It remains unclear what, if any, operating agreement there is between the City and the local organizations that help run community centers. The only known document covering their operation dates to the 1970s.
Earlier this year, a committee was formed to create a Memorandum of Understanding (MOU) between the City’s Boston Centers for Youth & Families (BCYF) and groups that operate local community centers. An MOU is a document describing a relationship between two parties.
The relationship currently does not have an MOU, but there is a “Plan of Operations” that was produced in the early 1970s, according to BCYF spokesperson Sandy Holden. The BCYF did not exist in the current form then and many of the organizations that run the community centers now did not then.
The Gazette asked for a copy of the “Plan of Operations,” but did not receive one by deadline.

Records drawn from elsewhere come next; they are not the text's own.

Simulation summary

| Crystal | Symmetry | Theory | Volume [Å³/atom] | experiment |
|---|---|---|---|---|
| CsF₆NaSi | F-43m, no. 216 | r²SCAN0 | 16.1 | - |
| ScMn3FeIr5 | I41md | DFT (r2SCAN) | 14.2 | - |
| β1-F₆K₂Th | - | r²SCAN+rVV10 | 15.5 | - |
| CoCuO₆Te₂ | P2₁/c, no. 14 | DFT (r2SCAN) | 12.1 | - |
| bismuth oxide iodide (BiOI) | P4/nmm, no. 129 | hybrid DFT (HSE06) | 26.6 | volume 24.34 Å³/atom (295 K, diffraction) |
| strontium tungstate (SrWO₄) | Cmcm, no. 63 | DFT (PBE) | 17.4 | - |
| Al₂O₆SrTh | Pmma, no. 51 | DFT (r2SCAN) | 10.8 | - |
| NaHF(BF4) | Cc | DFT (r2SCAN) | 11.7 | - |
| CsN₂V | C2/c, no. 15 | r²SCAN+rVV10 | 22.1 | - |
| anti-Ruddlesden–Popper Bi₂Ca₄O | - | hybrid DFT (HSE06) | 26.6 | - |
| aluminum thallium sulfate (TlAl(SO₄)₂) | P-3m1, no. 164 | DFT (r2SCAN) | 14.4 | - |
| FeK₄O₃ | R3, no. 146 | r²SCAN+rVV10 | 20.0 | - |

Kerry Costello, president of the Jamaica Plain Community Centers, which runs the Hennigan Community Center (HCC) and Curtis Hall in JP, had told the Gazette she thought there was an original MOU when the community centers first came into existence. Holden said Costello probably is thinking of the old “Plan of Operations.”

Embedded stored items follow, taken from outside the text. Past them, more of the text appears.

{"compound": "tetragonal O1 Sb2 Sr4", "space_group": "I4mm", "system": "uniaxial strain ε = -1% along [001]", "method": "r2SCAN", "calculated band gap [eV]": 1.34}
{"compound": "orthorhombic antimony trifluoride", "space_group": "Cmcm", "method": "PBEsol+D3(BJ)", "calculated band gap [eV]": 3.96, "observed": "SbF3 (Ama2): optical gap 4.3 eV (UV-vis-NIR absorption edge)"}
{"compound": "orthorhombic Al4 P3 Sb1", "space_group": "Amm2", "method": "HSE06", "calculated band gap [eV]": 1.00}
{"compound": "monoclinic Al5 As1 Ga1 P5", "space_group": "Cm", "system": "(001)-plane biaxial strain: -1%", "method": "HISS", "calculated band gap [eV]": 2.36}
{"compound": "tetragonal Cd1 O4 Zn3", "space_group": "P-4m2", "system": "uniaxial strain ε = -1% along [001]", "method": "r2SCAN", "calculated band gap [eV]": 0.67, "observed": "Cd1 O4 Zn3 (alloy, P63mc): band gap 2.46 eV (film, near-band-edge luminescence)"}
{"compound": "trigonal Cd6 S1 Se2 Te3", "space_group": "P3m1", "method": "PBE0", "calculated band gap [eV]": 1.59}
{"compound": "orthorhombic Be1 O3 Zn2", "space_group": "Imm2", "method": "HSE06", "calculated band gap [eV]": 3.56}
{"compound": "tetragonal Au1 H5 Rb2", "space_group": "I4mm", "method": "GW (G0W0@r2SCAN)", "calculated band gap [eV]": 3.77}
{"compound": "trigonal Ir1 Na1 Se2", "space_group": "P-3m1", "method": "DSH", "calculated band gap [eV]": 1.96}
{"compound": "trigonal Al6 As5 Sb1", "space_group": "P3m1", "system": "(0001)-plane biaxial strain: +1.5%", "method": "HSE06", "calculated band gap [eV]": 1.33}
{"compound": "hexagonal In2 Sb1", "space_group": "P63/mmc", "method": "rVV10", "calculated band gap [eV]": 0.00}
{"compound": "tetragonal Cs2 F5 Rh1", "space_group": "P4/mmm", "method": "HSE06", "calculated band gap [eV]": 2.60}
{"compound": "Li2In2STe3", "space_group": "C2", "method": "optB88-vdW", "calculated band gap [eV]": 1.37}
{"compound": "Cs3Li3As2", "space_group": "R-3m", "method": "GW (G0W0@PBEsol)", "calculated band gap [eV]": 1.88}
{"compound": "triclinic Br3 Cl1 S4 Ti2", "space_group": "P1", "method": "rev-vdW-DF2", "calculated band gap [eV]": 0.76}
{"compound": "trigonal Cd1 Cs1 Na1 S2", "space_group": "P3m1", "method": "MS2", "calculated band gap [eV]": 1.57}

Gazette asked Wheelock College, which runs the Mattahunt Community Center in Mattapan, for any operating document, but the college did not respond with any documents by deadline.
Holden said that Noah Stockman, BCYF director of administration and finance, and other BCYF staff members make up the committee and that they are in close contact with the City’s legal department in crafting the MOU.
She said BCYF will host meetings to present the draft of the MOU to local council members once it has been completed. Holden said she anticipates a draft being ready in the fall.
The issue of an agreement between the City and community centers arose after the HCC bumped up rates in January, forcing several youth groups to make drastic financial decisions, including leaving HCC.